Because I wanted this to be a completely vegan meal, I chose coconut oil to fry the pancakes in. I find that dressing the pancake in fat (butter) after is unnecessary because of the oil that is absorbed during the frying process. Please always use organic local or Vermont maple syrup only.

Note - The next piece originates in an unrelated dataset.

When the (001) surface plane of ScSbO<sub>4</sub> (P2<sub>1</sub>/c) (7.9 Å thick) is calculated with DFT-HSE06, the electron affinity χ is 4.0 eV. When the (100) surface plane of KGdTe<sub>4</sub> (P4/nbm) (6.7 Å thick) is calculated with DFT-PBEsol, the electron affinity χ is 4.1 eV. We ran rev-vdW-DF2 on a sheet of Hf2S3Se (P-3m1) (1 layer) and found that its electron affinity χ is 5.4 eV. When the (010) surface plane of Be<sub>2</sub>ZnTe<sub>3</sub> (Cc) (6.1 Å thick) is calculated with r2SCAN+rVV10, the electron affinity χ is 3.8 eV. We ran DFT-r2SCAN on the (11-20) surface plane of GaAlPAs (P3m1) (5.9 Å thick) and found that its electron affinity χ is 4.5 eV. We ran DFT-r2SCAN on the (100) surface plane of Li<sub>2</sub>RaGeSe<sub>4</sub> (I-42m) (3.5 Å thick) and found that its electron affinity χ is 3.6 eV. We ran SCAN+rVV10 on a sheet of Hf2ZrS4Te2 (C2/m) (2 layers) and found that its electron affinity χ is 5.0 eV. We ran DFT (LDA) on the (11-20) surface of Pb2SnSSe2 (P-3m1) (8.5 Å film) and found that its electron affinity χ is 3.8 eV. We ran HSE12s on the (110) surface plane of K<sub>3</sub>CrH<sub>6</sub> (Fm-3m) (11.9 Å thick) and found that its electron affinity χ is 1.4 eV. We ran DFT-HSE06 on the (010) surface of CdZn4Te5 (Cm) (6.5 Å film) and found that its electron affinity χ is 3.3 eV. We ran GAM on the (010) surface plane of K<sub>2</sub>PdF<sub>3</sub>Br (Amm2) (14.8 Å thick) and found that its electron affinity χ is 3.9 eV. When the (10-10) surface plane of Rb<sub>2</sub>PuCl<sub>6</sub> (P-3m1) (18.8 Å thick) is calculated with DFT-r2SCAN, the electron affinity χ is 4.9 eV. When a neutral vacant Sc site in a sheet of ScSeCl (cell size N<sub>atoms</sub> = 36) is calculated with DFT (LDA) (remark: doubtful), the electron affinity χ is 6.7 eV. When the (110) surface plane of EuTiO<sub>3</sub>Cl (C2/m) (10.7 Å thick) is calculated with DFT-r2SCAN, the electron affinity χ is 6.3 eV. When the (100) surface of CaCu2O3 (Pmmn) (8.1 Å film) is calculated with DFT-r2SCAN, the electron affinity χ is 3.8 eV. We ran PBEsol+D3 on the (11-20) surface plane of BaLaNO (R3m) (7.5 Å thick) and found that its electron affinity χ is 1.2 eV. We ran DFT-PBEsol on the (11-20) surface plane of LiGeBiTe<sub>3</sub> (P3m1) (6.4 Å thick) and found that its electron affinity χ is 4.2 eV. When a two-dimensional crystal of ScSe<sub>2</sub> (P-1) (thickness 1 layer) is calculated with HISS+SOC, the electron affinity χ is 4.0 eV. We ran DFT-PBEsol on the (110) surface of Cs2KRhF6 (Fm-3m) (9.6 Å film) and found that its electron affinity χ is 2.8 eV. We ran HISS+SOC on the (001) surface plane of SrAg<sub>2</sub>GeS<sub>4</sub> (I222) (7.6 Å thick) and found that its electron affinity χ is 3.3 eV. When the (001) surface plane of Cs<sub>2</sub>ZrCl<sub>4</sub>Br<sub>2</sub> (C2/m) (12.2 Å thick) is calculated with HSEsol, the electron affinity χ is 2.8 eV. We ran DFT-r2SCAN on the (100) surface plane of SrGeV<sub>2</sub>O<sub>8</sub> (C2/m) (8.4 Å thick) and found that its electron affinity χ is 5.5 eV. We ran SCAN+rVV10 on the (11-20) surface plane of SrCaNCl (R3m) (7.5 Å thick) and found that its electron affinity χ is 1.5 eV. When the (100) surface plane of CaMgGe (Pnma) (11.1 Å thick) is calculated with DFT-r2SCAN, the electron affinity χ is 1.7 eV.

Feel free to top with dark chocolate chips, berries, nuts or any other topping of choice. Pictured above, I added a little whipped coconut cream and toasted coconut flakes.

servings: 2
total time: 10 mins

  • 1 tablespoon extra virgin coconut oil
  • 1 banana
  • 2 tablespoons ground flaxseed meal
  • 1/3 cup water
  • 1 tablespoon hemp seeds
  • 1 tablespoon chia seeds
  • 1/4 cup almond flour
  • 1 teaspoon baking powder
  • 1 teaspoon cinnamon
  • 1/2 teaspoon sea salt
Heat coconut oil in a skillet over medium heat. Mash banana with a fork in a medium size bowl. In a separate small bowl combine flaxseed meal and water and stir; set aside. Combine hemp seeds, chia seeds, almond flour, baking powder, cinnamon and salt in another small bowl. Add flax mixture into banana, and combine evenly. Add the dry ingredients into the wet ingredients and mix to an even consistency is reached. Scoop 1oz portions into the pan and allow to cook for about 2-3 minutes. The pancakes will be dense, so feel free to lightly push down on them with the back of the spatula. Allow to cook on the other side for 2-3 minutes. Serve with whatever topping is desired!